Friday, November 20, 2015

Sports reporting not just fun and games

Regardless of profession, don’t you get annoyed with certain labels that come with people associated with the profession? Or do you simply accept them as par for the course?
Though I happily escaped the newspaper industry slightly less than a year ago for a career as a route sales representative for Alhambra Water, I still love writing enough to stay involved. Throughout my 18-year career in sports journalism, I had the opportunity to cover every level of sport from Little League to the NFL. The pay was poverty level but I couldn’t imagine myself being happier doing anything else -- or so I thought for many years.
Due to a combination of industry changes I was not on board with coupled with interference of family time, three years ago, I began my exit plan. I trained to get my Class B driver’s license. For two years, I worked part-time as a bus driver for the Springs of Napa and Beau Wine Tours. The former is a retirement home in Napa, CA, while the latter is a luxury transportation company in Sonoma, CA. The extra money was nice but long term multiple employment coupled with family life was going to have diminishing returns.
Fortunately, I have just one job right now. Though the job is physical and up to 55 hours per week, it is Monday-Friday, no weekends, no evenings, no holidays -- and much better pay.
I still keep my hand in the pot with writing through this blog and by helping my former employer on Friday nights during football season.
There’s one statement I heard on more than a few occasions, be it in newsrooms or just in general, that became a pet peeve. Within some newspapers, radio or TV stations, sports has been mockingly called the “toy department.” For starters, I think anyone who has ever used such a description is ignorant at best and an elitist at worst. True, sports journalists do not concern ourselves with serious problems, in the grand scheme of things, and nor do we solve all of the world’s problems.
Sometimes, I hear the statement “Gee whiz, you get to go to games for free.” At which point, I say, “Teachers get into their classrooms for free,” and “Doctors go into their operating room for free.” So, yes, sports journalists should get into games free.
What they cover matters just as much as what anyone else in the newsroom covers.

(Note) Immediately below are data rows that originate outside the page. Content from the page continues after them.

Computed values

| Crystal | Space group | System | lab value | Theory | Remark | Result |
|---|---|---|---|---|---|---|
| monoclinic Cs4Cr2O5 | C2/c, no. 15 | - | - | r2SCAN | - | maximum local spin moment 2.640 μB |
| tetragonal Be2RuPt | P4/mmm, no. 123 | under 8 GPa pressure | - | PBEsol | without LO-TO splitting | top zone-centre optical mode 530 cm^-1 |
| NaAuRe2O8 | I-4 | at 1.5 GPa | - | BLYP | - | effective mass of electrons 0.77 m0 |
| monoclinic YInGaAs3 | C2/m, no. 12 | - | - | PET-OMat-S (machine-learned potential) | without LO-TO splitting | top zone-centre optical mode 199 cm^-1 |
| tetragonal Ni2SSe | P4mm, no. 99 | - | - | r2SCAN | - | density of states within about 0.2 eV of the Fermi energy 1.104 states/eV per atom; average electron speed at the Fermi level 3.317 10⁵ m/s |
| orthorhombic TlGaSeTe | Ima2, no. 46 | - | - | WC | - | calculated band gap 0.39 eV |
| Al2ScInN4 | P2/m | - | - | PBEsol | doubtful | effective mass of electrons 0.54 m0 |
| tetragonal ScAlN2 | I-42d, no. 122 | - | - | PBEsol | - | cell volume per atom 12.3 Å³/atom |
| monoclinic Li2CuAl3O6 | C2/m, no. 12 | - | - | PBE | - | cell volume per atom 9.3 Å³/atom |
| cubic NiPd | Pm-3m, no. 221 | - | - | WC | - | density of states within about 0.2 eV of the Fermi energy 1.528 states/eV per atom; average electron speed at the Fermi level 2.689 10⁵ m/s; near-E_F spin polarization -58.39 %; maximum local spin moment 0.800 μB |
| InAl2BSb4 | P3m1 | - | - | PET-OMAD-S (machine-learned potential) | - | C44 15.57 GPa |
| BaSn2PAs | P4mm | - | - | r2SCAN | - | formation energy per atom -0.29 eV per atom |
| trigonal ScAl3B2N6 | P3m1, no. 156 | under 16 GPa pressure | - | PBE | - | effective mass of electrons 1.82 m0 |
| tetragonal Ca2MgPbGe2 | P-4m2, no. 115 | P-4m2-ordered, unlike-pair fraction 33% | - | r2SCAN+SOC | doubtful: it includes the strain energy of another functional's geometry | ΔE relative to the P-4m2 ordered structure (100% unlike pairs) 84.46 meV per atom |
| rhombohedral K4CdP2 | R-3m, no. 166 | uniaxial [0001] strain of +3% | - | LDA | - | lowest ω_opt(Γ) (< 0 if imaginary) 56.93 cm^-1 |
| rhombohedral BaTiO3 | R3m, no. 160 | - | static permittivity = 500 (trigonal, 173 to 203 K, approximate, below 1e8 Hz) | PBEsol | - | static dielectric constant κ 48.8 |
| β-GaS | P63/mmc | +3% biaxial strain in the (0001) plane, other dimensions held | - | PET-MAD-S 1.6+D3(BJ) (machine-learned potential) | - | E_strain 17.48 meV per atom; mean biaxial stress (tension positive) 4.045 GPa |
| tetragonal TiTaRu2 | P4/mmm, no. 123 | - | - | PET-MAD-S 1.6 (machine-learned potential) | - | cell volume per atom 15.3 Å³/atom |
| tetragonal Fe3PdPtNi | P4mm, no. 99 | - | - | optB88-vdW | not the ground state | density of states within about 0.2 eV of the Fermi energy 1.024 states/eV per atom; near-E_F spin polarization -71.54 %; maximum local spin moment 3.041 μB |
| monoclinic SnSiO4 | P2, no. 3 | biaxially strained by -0.8% in the (100) plane | - | MACE-MPA-0 (machine-learned potential) | - | E_strain 0.350 meV per atom; mean biaxial stress (tension positive) -0.466 GPa |
| trigonal HgCdSe2 | P3m1, no. 156 | under 2 GPa pressure | - | HSE06 | - | calculated band gap 0.27 eV |
| tetragonal BaPbGe2O6 | P4/mmm, no. 123 | - | - | MACE-MPA-0 (machine-learned potential) | - | cell volume per atom 12.3 Å³/atom |
| CoCl2 | - | freestanding sheet | - | r2SCAN | - | average in-plane Young's modulus Y_2D 39.74 N/m; maximum local spin moment 2.629 μB |
| cubic PbTiO3 | - | under 10 GPa pressure | - | LDA | - | calculated minimum direct band gap 1.446 eV |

There are people who “only” read newspapers because of sports. There are also people who “only” watch a newscast because of sports because sports coverage has grown in importance as sports have grown in wealth, power and influence.
If you want to say that sports journalists do not concern themselves with “serious” topics, I’ll buy that but the notion of “the toy department” is way off base.
In fact, I would even beg to differ that sports reporters do not deal with serious topics. Granted, it might not be every day, but look at matters such as Major League Baseball players using performance enhancing drugs or any random NFL player running afoul with the law.
Sports journalists are like any other reporters, in that they must find a story rather than just rely on press releases or information given by the team or school they cover. Their stories also involve verifying facts and that part of the job can be a little murky just like a news reporter encounters in their beat.
My biggest issue with anyone calling sports “the toy department,” is, well, there are many, but I’ll start with the fact that they face more intense deadline pressure than news reporters because sporting events take place much close to deadlines (i.e. covering Friday Night high school football). In the process, they are also expected to uphold the same journalistic standards as any other news reporter in the process.
They also work more nights and weekends and sacrifice more time away from their families than anyone in the newsroom, if not the entire newspaper. I do not address this topic looking for anyone to play a violin. Lord knows, no one makes them do what they do.